I have found a love for learning and I honestly can't see myself doing anything other than becoming a physician. I'm just concerned that I am doing all of this for nothing.
I'm writing this in hopes of finding someone with a similar experience or general advice.
Am I wasting my time?
I don't want to continue down this path if it's a waste of time. My family's quality of life has dropped significantly since I started down this path. I don't want to continue making my family suffer if my dream can never become a reality.
Here's the story:
I never had a stable home life. I bounced around from guardian to guardian, and generally had very little guidance in life.
I dropped out of high school during my senior year when my mother decided to abandon me and leave the state.

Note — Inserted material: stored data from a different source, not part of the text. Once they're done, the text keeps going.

revTPSS gives the (11-20) surface of cesium thallium oxide CsTlO<sub>2</sub> (space group R-3m, rhombohedral) (7.1 Å thick film) (remark: doubtful: it includes the strain energy of another functional's geometry) a surface energy per unit area of 0.2 J/m^2.

PBEsol gives Cl replacing N in hafnium nitride (space group P6<sub>3</sub>/mmc, hexagonal) (1 of 16 replaced) a DOS within ~0.4 eV of E<sub>F</sub> of 0.256 states/eV per atom.

r²SCAN gives the (100) surface of Ga<sub>5</sub>P<sub>2</sub>Sb<sub>3</sub> (space group Imm2, orthorhombic) (4.1 Å thick film) a surface energy per unit area of 0.5 J/m^2.

rVV10 predicts that a two-dimensional crystal of hafnium disulfide (space group R-3m, rhombohedral) (1-layer-thick film) has an electron affinity χ of 5.2 eV.

r²SCAN gives Ag replacing Mg in magnesium aluminum boride Mg<sub>2</sub>Al<sub>3</sub>B<sub>10</sub> (space group P6/mmm, hexagonal) (12.5% Ag substitution) (remark: doubtful: differences from other cells or methods may come from unequal k-meshes, smearings or other settings) a DOS within ~0.4 eV of E<sub>F</sub> of 0.106 states/eV per atom.

GAM predicts that Ta<sub>3</sub>WRu<sub>2</sub> intermetallic (space group P4/mmm, tetragonal) has a DOS within ~0.2 eV of E<sub>F</sub> of 0.706 states/eV per atom.

r²SCAN gives the (11-20) surface of Al<sub>4</sub>AsP<sub>3</sub> (space group P3m1, trigonal) (9.7 Å thick film) an ionization potential (IP) of 5.9 eV.

rVV10 gives P replacing Te (next to 3 Hf) in Hf<sub>2</sub>Se<sub>4</sub>TaTe<sub>2</sub> (space group P3m1, trigonal) (1 of 8 replaced) a DOS within ~0.4 eV of E<sub>F</sub> of 0.355 states/eV per atom.

PBEsol predicts that Rb replacing K in a sheet of Cl<sub>4</sub>KOOs (1 of 4 replaced) has a vacuum work function of 6.6 eV.

PBEsol gives a neutral Sn-site vacancy (3-fold site) in potassium sodium tin chloride KNaSn<sub>2</sub>Cl<sub>6</sub> (space group R3, rhombohedral) (30-atom supercell, elemental reference states) a defect formation enthalpy ΔH<sub>f</sub> of 1.3 eV.

In experiments on IrSn2 (Fm-3m), the band gap is 0 eV (a metal, no gap). HSEsol gives IrSn<sub>2</sub> intermetallic (space group Fm-3m, cubic) a theoretical energy gap of 0.0 eV.

PBEsol+D3(BJ) gives the (010) surface of indium aluminum telluride InAlTe<sub>3</sub> (space group Cc, monoclinic) (12.9 Å thick film) an electron affinity χ of 4.1 eV.

WC predicts that Zr substituting for Ta (site 1 of 3) in TaMoC2 (space group P3) (1 in 9) has a DOS within ~0.4 eV of E<sub>F</sub> of 0.328 states/eV per atom.

PET-OMAD-S+D3(BJ) (machine-learned potential) predicts that Ga<sub>2</sub>In<sub>2</sub>SSe<sub>2</sub>Te (space group Pm, monoclinic) has a volume of 26 Å^3/atom.

HSE06 predicts that the (001) surface of Pd<sub>4</sub>Al intermetallic (space group P2<sub>1</sub>3, cubic) (9.9 Å thick film) has a DOS within ~0.2 eV of E<sub>F</sub> of 0.268 states/eV per atom.

LDA (VWN) gives AsNp<sub>2</sub>P (space group P4/mmm, tetragonal) a DOS within ~0.4 eV of E<sub>F</sub> of 2.531 states/eV per atom, a spin polarisation near the Fermi level of 85.81 % and a maximum atom-resolved spin moment of 3.465 μB.

optPBE-vdW gives the (101) surface of Sr<sub>4</sub>IrAu intermetallic (space group P4/mmm, tetragonal) (16.9 Å thick film) a vacuum work function of 2.9 eV.

PBEsol gives Zr replacing Hf in C14 HfMn<sub>2</sub> (1 of 12 replaced) (remark: doubtful: the cells may be in different spin or electronic states, so their differences needn't come from the stated change) a substitutional energy of 0.2 eV.

LDA predicts that a neutral Cd-site vacancy (site 3 of 4) in Cd<sub>2</sub>S<sub>2</sub>SeZn (space group Cm, monoclinic) (calculated in a cell of 24 atoms) has a theoretical largest spacing between adjacent energy levels near the Fermi level of 0.842 eV and a theoretical gap between the highest occupied and lowest unoccupied levels of 0.000 eV.

PBEsol+DMFT gives the (010) surface of CoAsS (space group Pmn21) (4.5 Å film) a maximum dynamically screened moment of a d shell in the paramagnetic state of 0.392 μB, a max. d-shell μ<sub>inst</sub> of 1.438 μB and a quasiparticle mass enhancement of 1.729.

PBEsol predicts that Cr substituting for Mn in Sc2TiMnSi2 (space group P-4m2) (1 in 4) has a substitutional energy of 0.4 eV.

In the lab, LaScO3 (Pnma) shows a band gap of 6.0 eV (onset of optical conductivity). HSE06 predicts that LaScO3 (space group R-3c) has a theoretical energy gap of 5.8 eV.

PBEsol gives Ta<sub>3</sub>NbCo<sub>8</sub> intermetallic (space group Imm2, orthorhombic) a DOS within ~0.4 eV of E<sub>F</sub> of 1.435 states/eV per atom, a spin polarisation near the Fermi level of -2.05 %, a maximum atom-resolved spin moment of 0.115 μB and a mixing energy relative to TaCo<sub>2</sub> and NbCo<sub>2</sub> in the P63/mmc structure of -0.072 meV/atom.

PBEsol predicts that the (100) surface of barium cadmium phosphide Ba<sub>2</sub>CdP<sub>2</sub> (space group Cmc2<sub>1</sub>, orthorhombic) (8.9 Å thick film) has an ionization potential (IP) of 3.4 eV.

LDA gives a neutral Ga-site vacancy (site 1 of 3) in gallium aluminum arsenide Ga<sub>5</sub>Al<sub>2</sub>As<sub>7</sub> (space group Imm2, orthorhombic) (calculated in a cell of 28 atoms) (remark: doubtful) a net spin magnetization integrated over the cell of 0.098 μB and a maximum atom-resolved spin moment of 0.014 μB.

HSE06+D3 gives a two-dimensional crystal of MoS<sub>2</sub>Se<sub>2</sub>W (space group P2/m, monoclinic) (1-layer-thick film) (remark: doubtful) an ionization potential (IP) of 6.3 eV.

MGGAC predicts that the strontium yttrium chromium oxide SrYCr<sub>2</sub>O<sub>8</sub> (space group I-4m2, tetragonal) has a DOS within ~0.4 eV of E<sub>F</sub> of 0.307 states/eV per atom, a spin polarisation near the Fermi level of 97.12 % and a maximum atom-resolved spin moment of 0.524 μB.

WC predicts that a neutral Cs vacancy in Cs2KIrH6 (space group Fm-3m) (40-atom cell) has a net spin magnetization integrated over the cell of 1 μB and a maximum atom-resolved spin moment of 0.220 μB.

HSE06+D3 predicts that a two-dimensional crystal of Br<sub>2</sub>FY (space group P6<sub>3</sub>/mmc, hexagonal) (3-layer) has an electron affinity χ of 3.1 eV.

HSE06 predicts that the (110) surface of Ta5Pt (space group C2/m) (6.3 Å film) has a vacuum work function of 3.9 eV.

Measurements on AlN (P63mc) find a shear modulus of 126 GPa (ceramic, hot-pressed), a Young's modulus of 350 GPa (typical value) and a Poisson's ratio of 0.25 (ceramic, 298 K). HSE06 gives zinc-blende aluminum nitride a Hill shear modulus of 130.1 GPa, an isotropic Young's modulus in the Voigt–Reuss–Hill (VRH) scheme of 324.0 GPa, an elastic stiffness c11 of 307.1 GPa, an elastic stiffness c12 of 164.5 GPa, an elastic stiffness c44 of 194.4 GPa and a ν<sub>VRH</sub> of 0.245.

r²SCAN+SOC predicts that the (001) surface of hafnium tantalum niobium germanide Hf<sub>2</sub>TaNbGe<sub>2</sub> (space group Immm, orthorhombic) (14.7 Å thick film) has a vacuum work function of 3.2 eV.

I worked different jobs between the ages of 16 and 19. At one point I was actually homeless and sleeping in my car.
At age 19 my mother contacted me and offered to let me move to Idaho and go to college. I accepted her offer, but I did not complete my first semester. I thought I successfully withdrew, but I actually got 9 credits worth of failing grades.

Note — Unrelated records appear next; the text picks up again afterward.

First-principles data

According to HISS, oxygen vacancy in low-density amorphous InGaZnO4 (5.24 g/cm³) (remark: a learned potential made the glass; not checked against measurements) has a SD of the (+2/0) CTL over sites of 0.38 eV, a spread (1σ) of the +2/0 defect transition level over sites, once any downhill hop has occurred in each charge state of 0.24 eV and a SD over sites of the +2/0 charge transition level, without a site change between charge states of 0.39 eV.

At the PBEsol ΔSCF on r2SCAN+rVV10 geometries level, a C atom (bonded to H, 2 C and Ru; one of 9 alike) of intact adsorbed RuCp2 on (2×2)-O/Ru(0001) (0.25 ML, hcp hollow) (0.99 nm⁻² coverage) (remark: not checked against measurements; the hole is probably overscreened in this small cell; a charge-transfer final state, so the main line may lie higher) shows a binding-energy shift ΔE_B of the C 1s level from that of C bound to H, 2 C and Ru in gaseous Cp2Ru after addition of the adsorbate-free surface's work function φ of -0.02 eV.

According to rev-vdW-DF2, SiH2OH(ads) → SiH2(ads) + OH(ads) on Mo(111) (remark: not checked against measurements) has a surface reaction energy ΔE, each adsorbate in its own cell of -0.11 eV.

According to r2SCAN molecular dynamics, the recoil ejection of SiH2 from the surface of Si(111), with one H on each top Si atom, then modified (added H: 3.5 per nm²) (1.15 nm² cell, 0 K, one simulation of a 6.554 eV kick along the outward normal to the whole SiH2 unit, which is anchored by 2 Si-Si bonds and whose Si sits 0.94 Å below the top atom) has a SiH2 displacement along the outward normal at t = 8.37 fs of 0.53 Å, a SiH2 displacement along the outward normal at t = 17.48 fs of 1.04 Å, a SiH2 displacement along the outward normal at t = 28.77 fs of 1.56 Å, a SiH2 displacement along the outward normal at t = 43.73 fs of 2.04 Å, a SiH2 displacement along the outward normal at t = 65.55 fs of 2.52 Å and a SiH2 displacement along the outward normal at t = 94.15 fs of 3.03 Å.

At the transition-state theory on optB88-vdW//r2SCAN+rVV10 level, the reaction O-[C3H9Si]* + Ta(NMe2)5 → O-Ta(NMe2)4* + [C3H9Si]NMe2 (Ta(NMe2)5 = pentakis(dimethylamido)tantalum) at a full inhibitor layer of (dimethylamino)trimethylsilane (bound by SiMe3(NMe2) + H* → SiC3H9* + C2H7N; 0.7 per nm²) on SiOCH, modeled as methylated amorphous SiO2 with 2.8 Si-CH3 and 1.4 OH per nm² (cell footprint 1.45 nm², gas pressure set to 10 Pa) (remark: not checked against measurements; a higher saddle may lie on the way; from a constrained structure, not a true saddle; one patch of a glass that a learned potential made; the separated products may be too high; the slab may have a lower form; with estimated vibrations) shows a log10 of net reaction events per site per second at 150 °C, disregarding competing reactions of -21.5, a log10 of net reaction events per site per second at 250 °C, disregarding competing reactions of -17.8 and a log10 of net reaction events per site per second at 350 °C, disregarding competing reactions of -15.2.

At the r2SCAN ΔSCF on r2SCAN+rVV10 geometries level, a surface O atom (bonded to H and 2 Al, and to Ru of the adsorbate; donating 2 H bonds to O; level with the adsorbate-free surface's top heavy atom; one of 2 alike) beside the adsorbed product of the step O-H* + RuCp2 → O-Ru(C5H5)* + CpH on hydroxylated (0001) surface of α-Al2O3 with a bridging OH density of 15.3 nm⁻² (0.73 nm⁻² coverage) (remark: its lab check passed, but had no case like this; the product may have lower forms) shows a binding energy E_b of the oxygen 1s level with respect to the vacuum level of the surface without adsorbates (calibrated to one measured line) of 535.62 eV, an O 1s relative binding energy (substrate line set to zero) of 1.38 eV, an O 1s XPS shift due to initial-state effects, measured from the substrate's own peak of 1.05 eV and an O 1s core-level shift from the substrate line (final-state part only) of 0.33 eV.

At the PBEsol + non-self-consistent spin-orbit coupling on rescaled r2SCAN geometries level, a substrate-free layer, 0.78 nm thick, parallel to the (111) plane of ruthenium monoaluminide (space group Pm-3m) (9-atomic-layer slab, Al termination on both surfaces, 300 K, current ∥ [1-21]) (remark: not checked against measurements) shows a width-normalised ballistic conductance for a chemical potential shift of -0.2 eV of 7.41 G₀/nm, a width-normalised ballistic conductance for a chemical potential shift of -0.1 eV of 6.33 G₀/nm, a width-normalised ballistic conductance for a chemical potential shift of +0.1 eV of 5.23 G₀/nm and a width-normalised ballistic conductance for a chemical potential shift of +0.2 eV of 5.87 G₀/nm.

At the scalar-relativistic LDA level, the K + Ba system (two neutral atoms in free space) (ΔE = E_pair − ΣE_atom, lowest electronic state identified) (remark: not checked against measurements) shows a pair potential V(r) at r = 0.6 Å of 1020.6 eV, a pair potential V(r) at r = 0.7 Å of 616.8 eV, a pair potential V(r) at r = 0.8 Å of 398.2 eV, a pair potential V(r) at r = 0.9 Å of 269.7 eV, a pair potential V(r) at r = 1 Å of 186.9 eV and a pair potential V(r) at r = 1.1 Å of 129.2 eV.

According to transition-state theory on rev-vdW-DF2//r2SCAN+rVV10, the reaction O-H* + Hf(OtBu)4 → O-Hf(OtBu)3* + tBuOH (first ligand exchange) on hydroxylated (-111) surface of monoclinic HfO2, bearing 2.3 terminal and 2.3 bridging OH groups per square nanometre (1.31 nm² surface cell) (remark: r2SCAN+rVV10 missed its lab check on barriers; a higher saddle may lie on the way; crowded by its periodic images; the products lie above the transition state) has a log10[k(100 °C)/s⁻¹], starting from the adsorbed state of 1.5, a log10[k(200 °C)/s⁻¹], starting from the adsorbed state of 4.0, a log10[k(300 °C)/s⁻¹], starting from the adsorbed state of 5.5 and a log10[k(400 °C)/s⁻¹], starting from the adsorbed state of 6.6.

According to ωB97M-V//ωB97X-D3(BJ), dissociative electron attachment to gas-phase BOBr yielding BBr⁻ + O (remark: not checked against measurements) has a thermochemical threshold at 0 K of 8.17 eV.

I found employment with a call center that does support for Apple. I was promoted to senior technical advisor/trainer and worked here for a few years before burning out.

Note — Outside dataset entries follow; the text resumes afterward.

Computed values

Formula  Symmetry  Case  Theory  Remark  Result
SiO₂  P6₄22  under uniaxial strain of +0.5% in the [11-20] direction  DFT-PBEsol  -  energy relative to the unstrained cell 0.126 meV/atom; uniaxial stress, positive in tension 0.631 GPa
In2PSb  P3m1  +0.5% uniaxial strain along [0001]  DFT (LDA)  -  energy relative to the unstrained cell 0.221 meV/atom; uniaxial stress, positive in tension 0.485 GPa
SnGeSb₄Se₈  Cm  under biaxial strain of -1.5% in the (010) plane  PET-OMat-S (machine-learned potential)  -  energy relative to the unstrained cell 2.276 meV/atom; mean in-plane stress, positive in tension -0.882 GPa
orthorhombic NiGe  Pnma  -1% biaxial strain in the (001) plane  MACE-MPA-0 (machine-learned potential)  -  energy relative to the unstrained cell 1.550 meV/atom; mean in-plane stress, positive in tension -1.833 GPa
MgZnGa₄O₈  F-43m  under biaxial strain of +2.4% in the (110) plane  DFT-PBE  -  energy relative to the unstrained cell 11.55 meV/atom; mean in-plane stress, positive in tension 7.219 GPa
bct Sn  I4/mmm  -1.2% biaxial strain in the (110) plane  PET-OMat-S (machine-learned potential)  -  energy relative to the unstrained cell 0.995 meV/atom; mean in-plane stress, positive in tension -0.428 GPa
Ge₁₃Si  R3m  under biaxial strain of -1.5% in the (10-10) plane  DFT-r2SCAN  -  energy relative to the unstrained cell 5.773 meV/atom; mean in-plane stress, positive in tension -2.758 GPa
MgPbBi₂  P4/mmm  under biaxial strain of -2.4% in the (001) plane  PET-OMAD-S (machine-learned potential)  -  energy relative to the unstrained cell 3.469 meV/atom; mean in-plane stress, positive in tension -0.741 GPa
alpha-SnS  Pnma  +3% biaxial strain in the (100) plane, other dimensions held  rev-vdW-DF2  -  energy relative to the unstrained cell 11.37 meV/atom; mean in-plane stress, positive in tension 2.341 GPa
ordered Si₀.₂₅Ge₀.₇₅O₂  C2  under uniaxial strain of -2% in the [010] direction  PET-OMAD-S (machine-learned potential)  -  energy relative to the unstrained cell 0.694 meV/atom; uniaxial stress, positive in tension -0.728 GPa
Hf₂ZrGeSi₂N₈  C2  under uniaxial strain of -1% in the [010] direction  DFT-PBEsol  -  energy relative to the unstrained cell 0.680 meV/atom; uniaxial stress, positive in tension -1.752 GPa
CdGe₂SiTe₅  P3m1  under biaxial strain of -2.4% in the (0001) plane  rev-vdW-DF2  doubtful  energy relative to the unstrained cell 4.061 meV/atom
RbOH  P21/m  +0.8% biaxial strain in the (001) plane  PET-OMAD-S (machine-learned potential)  -  energy relative to the unstrained cell 0.332 meV/atom; mean in-plane stress, positive in tension 0.402 GPa
Mo₂IrCo  P3m1  under biaxial strain of +1% in the (0001) plane  PET-OMat-S (machine-learned potential)  -  energy relative to the unstrained cell 4.002 meV/atom; mean in-plane stress, positive in tension 4.432 GPa
InAlAsSb  Pmm2  under biaxial strain of +2.4% in the (001) plane  PET-MAD-S 1.6 (machine-learned potential)  -  energy relative to the unstrained cell 7.373 meV/atom; mean in-plane stress, positive in tension 1.693 GPa
CsRbMg2Cl6  P-6m2  -1% biaxial strain in the (0001) plane  MACE-MPA-0 (machine-learned potential)  -  energy relative to the unstrained cell 0.571 meV/atom; mean in-plane stress, positive in tension -0.324 GPa
ordered Mg₀.₅Zn₀.₅O  R3m  under biaxial strain of +2% in the (10-10) plane  PET-MAD-S 1.6 (machine-learned potential)  -  energy relative to the unstrained cell 5.670 meV/atom; mean in-plane stress, positive in tension 3.855 GPa
Fe₇Co₅Ni₂  P2/m  under uniaxial strain of -2% in the [001] direction  EAM (force field)  -  energy relative to the unstrained cell 1.008 meV/atom; uniaxial stress, positive in tension -1.410 GPa
fluorite-type NiSi₂  -  under uniaxial strain of +1.5% in the [001] direction  GFN1-xTB (tight binding)  -  energy relative to the unstrained cell -0.370 meV/atom; uniaxial stress, positive in tension -0.368 GPa
TaNb3CN3  Pmm2  -0.5% uniaxial strain along [001]  PET-OMAD-S (machine-learned potential)  -  energy relative to the unstrained cell 0.373 meV/atom; uniaxial stress, positive in tension -2.242 GPa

Unfortunately, I was arrested for DUI at the age of 20. I made an incredibly poor decision and I paid the consequences. I take full responsibility for my actions, but I honestly didn't realize that drinking and driving was a big deal. I assumed that it was normal behavior, mainly because my step father/adoptive father was an alcoholic who frequently drove drunk with me in the car as a child. I also didn't realize that a 0.04 BAC was DUI level for anyone under 21. (I no longer drink alcohol, period)
I completed my community service and received what Idaho calls a "withheld judgment". My understanding is that this means I wasn't technically convicted, but it's still on my record.
My next major screw up occurred at 12:30AM on my way home from work. Apparently my 30 day driving permit expired 30 minutes earlier. I was cited for driving without a license.
I went to court and plead guilty due to advice from my public defender.
I completed everything required of me for my DUI and went to DMV to get my license. I was given my license and a letter of reinstatement.
A couple of weeks later, I was pulled over on my way to a dental appointment. Apparently my license was still suspended. I was cited once again for DWP. I went to court again and explained my situation to my public defender. The public defender stated that I could try to fight it, but it was advisable to accept a plea deal in order to avoid going to jail. I ignorantly accepted the deal and obtained yet another driving without privileges conviction.
Fast forward 6 years to today. I'm in college for my 3rd year. I have managed to maintain a 4.0 GPA, I have racked up hundreds of hours of volunteer experience, founded a school chemistry club, created great relationships with professors, received merit scholarships, worked in a chemistry lab for 2 years, obtained a biochemistry research position for next term, and I'm generally thriving as a student. I have taken 3 practice MCATs and my average score is 36.
I have found a love for learning and I honestly can't see myself doing anything other than becoming a physician. I'm just concerned that I am doing all of this for nothing.
I'm writing this in hopes of finding someone with a similar experience or general advice.
Am I wasting my time?
I don't want to continue down this path if it's a waste of time. My family's quality of life has dropped significantly since I started down this path. I don't want to continue making my family suffer if my dream can never become a reality.